Return the data below exactly, but only from the line containing "band minimum below" through the line containing "(within about 0.4", with both of those lines included.

(Dataset items)
┌──
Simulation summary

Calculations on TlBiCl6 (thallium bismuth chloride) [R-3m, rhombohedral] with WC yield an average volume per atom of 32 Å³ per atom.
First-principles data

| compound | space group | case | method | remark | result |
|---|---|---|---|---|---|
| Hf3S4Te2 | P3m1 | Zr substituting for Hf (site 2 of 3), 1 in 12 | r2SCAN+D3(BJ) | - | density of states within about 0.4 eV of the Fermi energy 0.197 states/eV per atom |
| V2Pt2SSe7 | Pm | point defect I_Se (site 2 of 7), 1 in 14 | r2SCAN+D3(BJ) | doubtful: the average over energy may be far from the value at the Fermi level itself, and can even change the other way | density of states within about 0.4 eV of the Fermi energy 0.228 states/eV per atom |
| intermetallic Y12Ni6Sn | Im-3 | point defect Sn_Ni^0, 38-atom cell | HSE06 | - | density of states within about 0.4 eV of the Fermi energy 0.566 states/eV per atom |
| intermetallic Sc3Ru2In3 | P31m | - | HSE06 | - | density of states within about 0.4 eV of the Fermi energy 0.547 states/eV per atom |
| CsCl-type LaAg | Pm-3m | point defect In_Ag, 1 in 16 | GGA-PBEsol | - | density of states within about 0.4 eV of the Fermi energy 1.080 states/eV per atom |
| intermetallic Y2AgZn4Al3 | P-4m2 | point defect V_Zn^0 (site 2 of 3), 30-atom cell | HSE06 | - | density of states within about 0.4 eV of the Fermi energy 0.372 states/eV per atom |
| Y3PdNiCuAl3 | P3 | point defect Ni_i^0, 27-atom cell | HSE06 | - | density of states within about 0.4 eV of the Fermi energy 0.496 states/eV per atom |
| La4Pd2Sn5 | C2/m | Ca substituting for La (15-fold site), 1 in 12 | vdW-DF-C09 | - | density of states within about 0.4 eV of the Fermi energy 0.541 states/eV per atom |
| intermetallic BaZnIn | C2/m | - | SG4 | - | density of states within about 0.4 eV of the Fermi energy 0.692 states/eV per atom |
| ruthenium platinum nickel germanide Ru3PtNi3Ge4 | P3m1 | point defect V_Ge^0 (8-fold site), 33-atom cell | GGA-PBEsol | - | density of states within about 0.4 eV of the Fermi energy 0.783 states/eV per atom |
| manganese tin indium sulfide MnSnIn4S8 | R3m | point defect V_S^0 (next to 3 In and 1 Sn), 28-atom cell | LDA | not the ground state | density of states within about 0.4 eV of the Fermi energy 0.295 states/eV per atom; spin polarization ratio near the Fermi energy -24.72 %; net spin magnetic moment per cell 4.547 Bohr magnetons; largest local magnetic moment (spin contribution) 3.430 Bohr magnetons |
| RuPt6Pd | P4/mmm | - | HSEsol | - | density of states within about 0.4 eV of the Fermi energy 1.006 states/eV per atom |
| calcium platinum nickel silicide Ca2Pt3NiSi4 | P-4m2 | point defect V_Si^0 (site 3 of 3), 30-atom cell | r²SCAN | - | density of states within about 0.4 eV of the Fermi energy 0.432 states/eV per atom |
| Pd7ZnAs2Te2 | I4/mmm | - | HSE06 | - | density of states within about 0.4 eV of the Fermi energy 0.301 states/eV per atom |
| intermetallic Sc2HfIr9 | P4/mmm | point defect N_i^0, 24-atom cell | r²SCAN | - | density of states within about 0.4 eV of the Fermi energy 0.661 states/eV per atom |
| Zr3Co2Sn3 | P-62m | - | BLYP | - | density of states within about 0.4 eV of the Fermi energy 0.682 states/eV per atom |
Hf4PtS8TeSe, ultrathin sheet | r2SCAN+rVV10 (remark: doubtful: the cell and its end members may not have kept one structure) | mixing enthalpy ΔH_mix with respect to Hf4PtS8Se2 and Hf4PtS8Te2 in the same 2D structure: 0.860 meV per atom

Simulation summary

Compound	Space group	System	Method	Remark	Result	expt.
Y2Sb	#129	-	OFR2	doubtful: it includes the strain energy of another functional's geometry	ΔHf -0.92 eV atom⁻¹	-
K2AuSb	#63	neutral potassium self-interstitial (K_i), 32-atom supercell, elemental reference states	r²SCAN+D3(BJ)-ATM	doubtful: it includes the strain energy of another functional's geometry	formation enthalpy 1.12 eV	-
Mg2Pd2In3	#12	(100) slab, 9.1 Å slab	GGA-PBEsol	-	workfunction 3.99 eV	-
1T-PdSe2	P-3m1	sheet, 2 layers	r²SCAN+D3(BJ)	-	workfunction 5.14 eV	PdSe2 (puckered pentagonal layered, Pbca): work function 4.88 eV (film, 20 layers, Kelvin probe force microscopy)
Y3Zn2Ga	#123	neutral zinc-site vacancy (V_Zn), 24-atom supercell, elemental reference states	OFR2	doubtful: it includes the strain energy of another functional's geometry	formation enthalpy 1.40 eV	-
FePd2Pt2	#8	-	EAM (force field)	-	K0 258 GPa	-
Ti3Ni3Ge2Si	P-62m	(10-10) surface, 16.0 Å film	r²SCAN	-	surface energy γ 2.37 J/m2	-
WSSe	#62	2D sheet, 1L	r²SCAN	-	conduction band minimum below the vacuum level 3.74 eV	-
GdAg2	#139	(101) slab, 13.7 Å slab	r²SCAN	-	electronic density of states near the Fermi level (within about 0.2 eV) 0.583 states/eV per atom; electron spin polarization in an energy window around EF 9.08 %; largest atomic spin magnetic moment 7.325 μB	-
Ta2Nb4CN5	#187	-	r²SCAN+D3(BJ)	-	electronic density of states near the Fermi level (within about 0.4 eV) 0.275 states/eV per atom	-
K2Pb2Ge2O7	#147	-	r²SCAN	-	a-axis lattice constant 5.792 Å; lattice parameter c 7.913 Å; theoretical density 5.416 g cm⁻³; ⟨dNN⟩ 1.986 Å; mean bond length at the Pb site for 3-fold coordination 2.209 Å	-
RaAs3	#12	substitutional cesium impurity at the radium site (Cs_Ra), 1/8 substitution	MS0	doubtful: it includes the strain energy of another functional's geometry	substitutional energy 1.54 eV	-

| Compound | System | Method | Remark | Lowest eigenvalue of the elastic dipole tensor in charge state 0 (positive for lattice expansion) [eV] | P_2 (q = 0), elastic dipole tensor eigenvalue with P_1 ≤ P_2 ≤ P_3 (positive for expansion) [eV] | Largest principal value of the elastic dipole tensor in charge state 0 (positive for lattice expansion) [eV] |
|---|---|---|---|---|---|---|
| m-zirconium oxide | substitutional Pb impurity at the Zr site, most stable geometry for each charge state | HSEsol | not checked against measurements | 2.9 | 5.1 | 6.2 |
└──
• _Written reply_:
WSSe	#62	2D sheet, 1L	r²SCAN	-	conduction band minimum below the vacuum level 3.74 eV	-
GdAg2	#139	(101) slab, 13.7 Å slab	r²SCAN	-	electronic density of states near the Fermi level (within about 0.2 eV) 0.583 states/eV per atom; electron spin polarization in an energy window around EF 9.08 %; largest atomic spin magnetic moment 7.325 μB	-
Ta2Nb4CN5	#187	-	r²SCAN+D3(BJ)	-	electronic density of states near the Fermi level (within about 0.4 eV) 0.275 states/eV per atom	-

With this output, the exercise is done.